Indonesia, with its rapidly growing economy, applied to join in September following bids from Ukraine, Ecuador and Uruguay. Thailand and South Korea are also lining up.
Membership will become more valuable as new nations join, internal government analysis first reported by POLITICO shows. Britain’s agriculture and food sectors will bear the brunt of the downside.
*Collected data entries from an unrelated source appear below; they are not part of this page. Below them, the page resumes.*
Within r2SCAN meta-GGA, Ca2FP (Pmmn) is found to have a D_calc of 2.55 g/cc, a formation energy with respect to competing phases of 23 meV per atom and an atomization energy per atom of 4.52 eV/atom.

BrLaNeO (P4/nmm) was studied in r2SCAN+rVV10, where its D_calc equals 4.56 g/cc, its formation energy with respect to competing phases equals 41 meV per atom and its atomization energy per atom equals 4.62 eV/atom.

Li2AgAs (Cmcm) was studied in r2SCAN+rVV10, where its D_calc equals 4.66 g/cc, its formation energy with respect to competing phases equals 48 meV per atom and its atomization energy per atom equals 2.87 eV/atom.

Within r2SCAN meta-GGA, Br5Cs2Mn (P4/mmm) is found to have a D_calc of 3.86 g/cc, a formation energy with respect to competing phases of 4 meV per atom and an atomization energy per atom of 2.97 eV/atom.

Measurements on PbF2 (Fm-3m) find a density of 7.76 g/cm³ (fluorite, 298 K, X-ray density). Measurements on PbF2 (phase not stated) find a cohesive energy of 3.51 eV per atom (heats of formation). Within GGA-PBE, PbF2 (Fm-3m) is found to have a D_calc of 7.54 g/cc, a formation energy with respect to competing phases of -229 meV per atom and an atomization energy per atom of 4.12 eV/atom.

Within r2SCAN+rVV10, ordered LiIn0.5Al0.5S2 (P-42m) is found to have a D_calc of 2.83 g/cc and an atomization energy per atom of 4.03 eV/atom.

Nb8Ti5 (I4/m) was studied in GGA-PBEsol, where its D_calc equals 7.32 g/cc and its DOS at the Fermi level equals 1.71 per eV per atom.

Experiment gives MnAl2O4 (Fd-3m) a density of 4.04 g/cm³ (spinel, X-ray density). Within r2SCAN meta-GGA, galaxite (manganese(II) aluminate) is found to have a D_calc of 4.17 g/cc, a formation energy with respect to competing phases of -27 meV per atom and an atomization energy per atom of 6.04 eV/atom.

Within r2SCAN meta-GGA, As4EuRu4Sr (P4/mmm) is found to have a D_calc of 8.09 g/cc, a formation energy with respect to competing phases of 1 meV per atom, an atomization energy per atom of 4.84 eV/atom and a DOS at the Fermi level of 0.37 per eV per atom.

Within r2SCAN+U, CoFe5O8 (C2/m) is found to have a D_calc of 5.19 g/cc and a formation energy with respect to competing phases of -1 meV per atom.

GaGe5LuMn6 (P-6m2) was studied in r2SCAN meta-GGA, where its D_calc equals 8.24 g/cc, its formation energy with respect to competing phases equals 17 meV per atom, its atomization energy per atom equals 3.82 eV/atom and its DOS at the Fermi level equals 0.38 per eV per atom.

Within GGA-PBE, CsHgI (P63/mmc) is found to have a D_calc of 5.03 g/cc, a formation energy with respect to competing phases of 45 meV per atom and an atomization energy per atom of 1.74 eV/atom.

Manufacturers and Britain’s powerful services sector, including banks, insurance, and consulting firms stand to benefit most.
The bloc “will grow” opening up new opportunities, insisted Crawford Falconer, the outgoing Whitehall official who devised joining as he architected the U.K.’s post-Brexit trade agenda, during a lecture at the London School of Economics in March 2023. When it comes to the faltering WTO — after Trump crippled its trade dispute court in 2017 — “you’ve got to have a Plan B. And what is Plan B? Well, I mentioned CPTPP,” he said.
New friends, old friends
While the deal’s champions like Falconer and Prime Ministers Boris Johnson, Truss and Rishi Sunak fade from power, there’s a “political consensus” around joining that gives firms “security,” the DBT official said.
Arguments between Britain’s Brexiteers and EU rejoiners that the deal will block the U.K. from getting closer to the EU are a “non-issue,” Alty said.
“Nobody sensible sees this as some sort of alternative to membership of the EU or a sort of replacement for that,” the former official, who now works as a consultant at Pagefield, said. Membership is “a sensible way to strengthen your trading environment and relationships with some important parts of the world,” Alty insisted.